▶ Task description: According to the passage on arms trade controls, to which offences alone have successive Governments maintained a policy of applying extraterritoriality?

A robust arms trade treaty will support our commitment to British values, including human rights and international humanitarian law. We also want a treaty with a wide membership and sufficient global coverage to be truly effective. We will continue to lead international efforts towards that goal, and we will continue to work hard, including with industry and civil society, to secure both aims. Negotiating legally binding requirements for the regulation of the conventional arms trade is obviously a complex business—if it were easy, previous Governments would have done it.

In the time remaining, I want to touch on some of the specific questions that have been raised. I am grateful to my right hon. Friend the Member for Tonbridge and Malling for sketching out the areas of agreement between the Committees and the Government; as he said, it is important to put those on record before turning to some of the areas of disagreement. He highlighted what has been done on bribery and cluster munitions, as well as our bar in terms of arms control for the purposes of internal repression.

My right hon. Friend asked me specifically about extraterritoriality. There are some difficulties. Extraterritorial controls would apply to acts done outside our jurisdiction, so they would be, by their very nature, extremely difficult to enforce. That is why successive Governments have maintained a policy of applying extraterritoriality only to the most serious offences. We are therefore not convinced of the need to expand the extraterritorial aspects of the trade controls to include all the items on the military list. Such an expansion would impose significant burdens on legitimate businesses that need to move goods between overseas countries as part of a global supply chain, and it would not increase our ability to take action against those brokers whose activities are of the most concern. The items that are subject to extraterritorial control are those whose supply is subject to international agreements. We would, of course, be happy to consider additional controls where there was hard evidence of undesirable activity.

▶ Source data:
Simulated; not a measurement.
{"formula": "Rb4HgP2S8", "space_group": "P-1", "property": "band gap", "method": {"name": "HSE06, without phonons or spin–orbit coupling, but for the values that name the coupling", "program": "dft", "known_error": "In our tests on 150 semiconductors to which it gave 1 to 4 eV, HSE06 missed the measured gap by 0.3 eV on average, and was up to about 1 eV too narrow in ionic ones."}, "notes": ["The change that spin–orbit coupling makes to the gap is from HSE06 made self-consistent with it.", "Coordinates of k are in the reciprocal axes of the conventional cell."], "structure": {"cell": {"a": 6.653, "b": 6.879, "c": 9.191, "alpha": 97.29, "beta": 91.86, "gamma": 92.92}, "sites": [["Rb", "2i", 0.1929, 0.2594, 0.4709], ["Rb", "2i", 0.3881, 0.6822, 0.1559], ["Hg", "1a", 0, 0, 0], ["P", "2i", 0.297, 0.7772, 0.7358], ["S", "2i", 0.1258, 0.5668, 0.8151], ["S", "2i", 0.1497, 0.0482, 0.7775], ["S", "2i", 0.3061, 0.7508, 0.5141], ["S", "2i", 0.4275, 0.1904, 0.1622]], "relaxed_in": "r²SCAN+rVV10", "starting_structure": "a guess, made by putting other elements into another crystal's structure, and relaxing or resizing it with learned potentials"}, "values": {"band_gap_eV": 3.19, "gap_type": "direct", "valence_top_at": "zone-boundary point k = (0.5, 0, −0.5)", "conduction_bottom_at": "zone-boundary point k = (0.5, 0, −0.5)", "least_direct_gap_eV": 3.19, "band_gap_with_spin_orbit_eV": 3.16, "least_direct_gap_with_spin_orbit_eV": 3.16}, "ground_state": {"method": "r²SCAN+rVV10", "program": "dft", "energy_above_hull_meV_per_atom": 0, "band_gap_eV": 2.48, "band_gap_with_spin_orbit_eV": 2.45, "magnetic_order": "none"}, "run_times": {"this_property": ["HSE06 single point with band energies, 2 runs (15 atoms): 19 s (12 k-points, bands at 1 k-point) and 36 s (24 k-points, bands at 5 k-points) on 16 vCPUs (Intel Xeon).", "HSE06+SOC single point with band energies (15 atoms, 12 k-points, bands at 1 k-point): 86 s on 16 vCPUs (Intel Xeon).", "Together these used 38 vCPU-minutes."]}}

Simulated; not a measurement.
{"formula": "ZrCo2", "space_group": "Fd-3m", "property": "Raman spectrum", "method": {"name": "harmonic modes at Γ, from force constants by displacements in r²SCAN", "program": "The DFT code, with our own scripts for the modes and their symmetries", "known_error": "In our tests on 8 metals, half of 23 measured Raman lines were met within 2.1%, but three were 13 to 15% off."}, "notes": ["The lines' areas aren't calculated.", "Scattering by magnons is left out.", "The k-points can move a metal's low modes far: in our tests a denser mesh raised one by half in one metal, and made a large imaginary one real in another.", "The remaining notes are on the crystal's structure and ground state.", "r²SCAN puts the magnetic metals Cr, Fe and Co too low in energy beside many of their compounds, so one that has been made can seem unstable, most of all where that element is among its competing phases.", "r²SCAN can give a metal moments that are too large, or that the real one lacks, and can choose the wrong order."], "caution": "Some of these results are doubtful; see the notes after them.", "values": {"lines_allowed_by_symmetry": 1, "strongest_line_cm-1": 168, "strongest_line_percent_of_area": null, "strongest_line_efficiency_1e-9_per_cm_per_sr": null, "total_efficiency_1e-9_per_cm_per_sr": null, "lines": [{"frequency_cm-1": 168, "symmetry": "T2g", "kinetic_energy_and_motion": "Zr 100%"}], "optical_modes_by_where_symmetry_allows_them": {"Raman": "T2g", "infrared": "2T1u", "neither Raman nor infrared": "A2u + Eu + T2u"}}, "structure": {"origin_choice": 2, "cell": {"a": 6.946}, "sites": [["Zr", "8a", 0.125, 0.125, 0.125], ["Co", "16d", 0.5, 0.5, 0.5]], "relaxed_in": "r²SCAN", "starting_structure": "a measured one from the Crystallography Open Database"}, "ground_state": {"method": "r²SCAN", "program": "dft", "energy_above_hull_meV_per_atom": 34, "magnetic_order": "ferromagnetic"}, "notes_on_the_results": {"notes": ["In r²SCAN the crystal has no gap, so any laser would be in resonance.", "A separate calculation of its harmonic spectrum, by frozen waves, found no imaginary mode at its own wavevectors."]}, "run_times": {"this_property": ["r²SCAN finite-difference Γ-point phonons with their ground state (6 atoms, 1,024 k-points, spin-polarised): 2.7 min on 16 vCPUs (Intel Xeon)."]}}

▶ Result for this task: The most serious offences.